How Apple Lost China to Two Unknown Local Smartphone Makers
Comment of the Day

November 29 2016

Commentary by Eoin Treacy

How Apple Lost China to Two Unknown Local Smartphone Makers

This article from Bloomberg News may be of interest to subscribers. Here is a section:   

“Oppo and Vivo are willing to share their profit with local sales. The reward was an extremely active and loyal nationwide sales network,” said Jin Di, an IDC analyst based in Beijing. While they declined to detail their subsidy program, she estimates the two were the top spenders in the past year. “They’re doing something different -- they do local marketing.”

China had for years driven Apple’s and Samsung’s growth. The U.S. company generated almost $59 billion of sales from the region in fiscal 2015, which was more than double the level just two years earlier. During that time its shares surged more than 60 percent. At its peak, Greater China yielded almost 30 percent of its revenue and Apple was neck-and-neck with Xiaomi for the mantle of market leader as users clamored for the larger iPhone 6 models. Even as the domestic economy began to sputter, Chief Executive Officer Tim Cook spent a good chunk of an earnings call last year talking up the country’s promise, saying Apple’s investing there “for the decades ahead.”

Eoin Treacy's view

Mobile devices is an increasingly competitive market. The speed with which new companies seem to come and go is alarming from an investors’ perspective because no sooner does one seem to have conquered the world than they are being supplanted by an even more revolutionary start up. 
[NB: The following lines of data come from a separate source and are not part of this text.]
First-principles data

- chromium monoselenide(112̄0) surface in P6₃/mmc, No. 194, film 3.7 angstroms in thickness: DFT-PBEsol (remark: not the ground state) mean nearest-neighbour distance 2.442 angstrom, height difference between the highest and lowest nuclei in the film 2.317 angstrom, shortest interatomic distance 2.442 angstrom
- Al5BN6 in P-62m: rVV10 mean atomic volume 12.2 A^3/atom
- In3GaSe4 in I422: AM05 (remark: doubtful: it includes the strain energy of another functional's geometry) mixing enthalpy with respect to I4/mcm InSe and I4/mcm GaSe 36.26 meV atom⁻¹
- SnGe₂Si₅ in R3m, No. 160, Ga substitutional on Sn (GaSn), 1 of 4 replaced: DFT-PBE (remark: doubtful) unit-cell parameter c 39.51 angstrom, mean distance between the dopant and its 4 nearest neighbours 2.426 angstrom
- Sc₃In₂N₅ in R3̄m, No. 166, neutral In-site vacancy (VIn), 30-atom host supercell: DFT-PBE average nearest-neighbor outward relaxation at the defect site 0.125 angstrom, maximum atomic displacement in the host lattice 0.132 angstrom
- Pb₂SeS in C2/m, No. 12: DFT-PBEsol unit-cell edge length a 7.353 angstrom, unit-cell edge length b 4.246 angstrom, unit-cell parameter c 7.353 angstrom, crystal density 8.063 g/cm³, mean nearest-neighbour distance 2.983 angstrom, average nearest-neighbor distance around Se (CN = 6) 3.042 angstrom
- TaNb₃AsP₃(010) surface in Cm, No. 8, film 6.7 angstroms in thickness: DFT-PBE surface formation energy 2.46 J/m2
- Cd₂MgSeTe₂(112̄0) surface in P3m1, No. 156, film 4.5 angstroms in thickness: PET-OMat-S (machine-learned potential) surface formation energy 0.20 J/m2
- TiTaC₂(112̄0) surface in R3̄m, No. 166, film 7.7 angstroms in thickness: PET-OMAD-S (machine-learned potential) surface formation energy 3.85 J/m2
- Fe₂Pt₂NiPd in P1, No. 1: DFT-r2SCAN (remark: doubtful: it includes the strain energy of another functional's geometry) E_form -0.20 eV per atom
- SrAuAs in Cmcm, No. 63, Te substitutional on As (TeAs), (101̄0) biaxial strain ε∥ = +3% (ordered-cell indexing), 1 of 8 sublattice sites: PBE+D3(BJ)-ATM (remark: doubtful: it includes the strain energy of another functional's geometry) substitution energy 0.10 eV
- HfGeSi₄N₈ in Pm, No. 6: DFT (LDA) E_form -1.24 eV per atom
- Bi₃SbSeTe₅ in Cm, No. 8: DFT-PBEsol minimum optical phonon frequency ω_min at the Γ point (imaginary modes negative) 34.01 cm⁻¹
- vacancy-ordered double perovskite cesium chlorostannate(111) surface, film 6.2 angstroms in thickness: PBEsol+D3(BJ) valence band maximum below the vacuum level 6.78 eV
- Se₂S in C2, No. 5: HSE06@PBE calculated energy band gap 1.59 eV
- Sn₃SeTe₂(101̄0) surface in P3̄m1, No. 164, film 11.3 angstroms in thickness: DFT (LDA) electron affinity (EA) 4.52 eV
- MgCdSe₂(112̄0) surface in P3m1, No. 156, film 4.3 angstroms in thickness: DFT (LDA) (remark: doubtful: it includes the strain energy of another functional's geometry) surface formation energy 0.40 J/m2
- PbSiGe₂(112̄0) surface in R3m, No. 160, film 6.3 angstroms in thickness: RPBE (remark: doubtful: it includes the strain energy of another functional's geometry) surface formation energy 0.35 J/m2
- Al3GaP4 in Cm, (010) surface, 3.9 Å film: DFT-PBE (remark: doubtful: it includes the strain energy of another functional's geometry) surface formation energy 0.66 J/m2
- IrCS₄(010) surface in P2₁/c, No. 14, film 8.5 angstroms in thickness: WC electronic density of states near the Fermi level (within about 0.2 eV) 0.322 states/eV per atom
- GeSb₂Se₂Te₂ in R3m, No. 160, neutral Sb-site vacancy (VSb) (next to 3 Se and 3 Te), 28-atom host supercell: rev-vdW-DF2 average nearest-neighbor outward relaxation at the defect site -0.039 angstrom, maximum atomic displacement in the host lattice 0.189 angstrom
- Ca₆N₂BiSb in Fm3̄m, No. 225: PET-OMAD-S+D3(BJ) (machine-learned potential) Hill shear modulus 59.02 GPa, Young's modulus E in the Hill approximation 135.8 GPa, highest zone-center phonon frequency of the computed cell 459.0 cm⁻¹, mixing enthalpy with respect to Pm3̄m Ca₃NBi and Pm3̄m Ca₃NSb 0.835 meV atom⁻¹, Poisson's ratio (Voigt–Reuss–Hill average) 0.151, polycrystalline longitudinal sound velocity 5.555 km/s
- SnSi₄C₅ in I4̄, No. 82, B substitutional on C (BC) (next to 4 Si), 1 of 20 replaced: DFT-PBE calculated largest spacing between adjacent energy levels near the Fermi level 1.394 eV, calculated highest occupied to lowest unoccupied eigenvalue gap 0.000 eV
- NaCoO2 in Pmmn, (010) surface, 6.5 Å film: DFT-PBEsol work function Φ 3.79 eV
- Cs₂Au₂I₅Cl in I4mm, No. 107: DFT-r2SCAN hole effective mass mh* harmonically averaged over directions 0.155 mₑ
- Ba2ZnBiSb in Ima2: HSE06+D3(BJ) (remark: doubtful: it includes the strain energy of another functional's geometry) mixing enthalpy with respect to Ibam Ba₂ZnBi₂ and Ibam Ba₂ZnSb₂ 1.737 meV atom⁻¹
- La₆In₂CO in P4/mmm, No. 123, Ba substitutional on La (BaLa) (next to 2 C), doped with 3.33% barium: DFT-PBE unit-cell edge length a 5.191 angstrom, unit-cell parameter c 10.35 angstrom, mean distance between the dopant and its 2 nearest neighbours 2.826 angstrom, ΔV_atom/V_atom 0.735 %
- MnBiSbTe₄, Si substitutional on Sb (SiSb) in a sheet, 1 of 4 replaced: DFT-PBEsol net magnetic moment of the simulation cell (spin only) 19 μB, maximum atom-resolved spin moment 4.067 μB
- InGaNAs in P3m1: PET-OMAD-S (machine-learned potential) compression modulus 88 GPa
- WMoGeSi₃ in Amm2, No. 38: PET-OMAD-S (machine-learned potential) mean atomic volume 13.7 A^3/atom
- Ge₂CO₂ in I4̄m2, No. 119, two-dimensional (2D) nanosheet, 5-layer stack: PBE+D3(BJ) energy of cleavage 0.39 J/m2
- SnGeBi₄Se₈, Pb substitutional on Bi (PbBi) (site 3 of 4) in a sheet, doped with 25% lead: revTPSS calculated largest spacing between adjacent energy levels near the Fermi level 0.392 eV, calculated highest occupied to lowest unoccupied eigenvalue gap 0.000 eV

As with many sectors the market is being divided between companies offering premium products like Apple and Samsung and those competing on price. The problem for the latter group is that Samsung is producing smartphones as an OEM supplier for the Indian market that retail at $20. The race to survive on the thinnest possible margin is not a great business model for upstart Chinese and Indian companies. 

Meanwhile Apple and Alphabet don’t just sell phones. They are creating an ecosystem of apps without which a smartphone is pretty much useless. That is a clear delineation between the premium providers and the rest because app stores represent incremental additional revenue on top of the upfront handset sale. 

Apple rallied to break a more than yearlong downtrend from September and found support two weeks ago in the region of the trend mean. A sustained move below $100 would be required to question medium-term scope for additional higher to lateral ranging. 

Samsung Electronics appears to be on the cusp of splitting in two, with the self-destruction of the Note 7 apparently acting as a catalyst. Considering it is a company that already has a considerable number of separately listed entities the split between consumer electronics and household goods will offer pureplays in each but that is probably all. The share broke out to new highs in August and has been consolidating above the underlying four-year range since. A sustained move below the trend mean would be required to question medium-term scope for additional upside.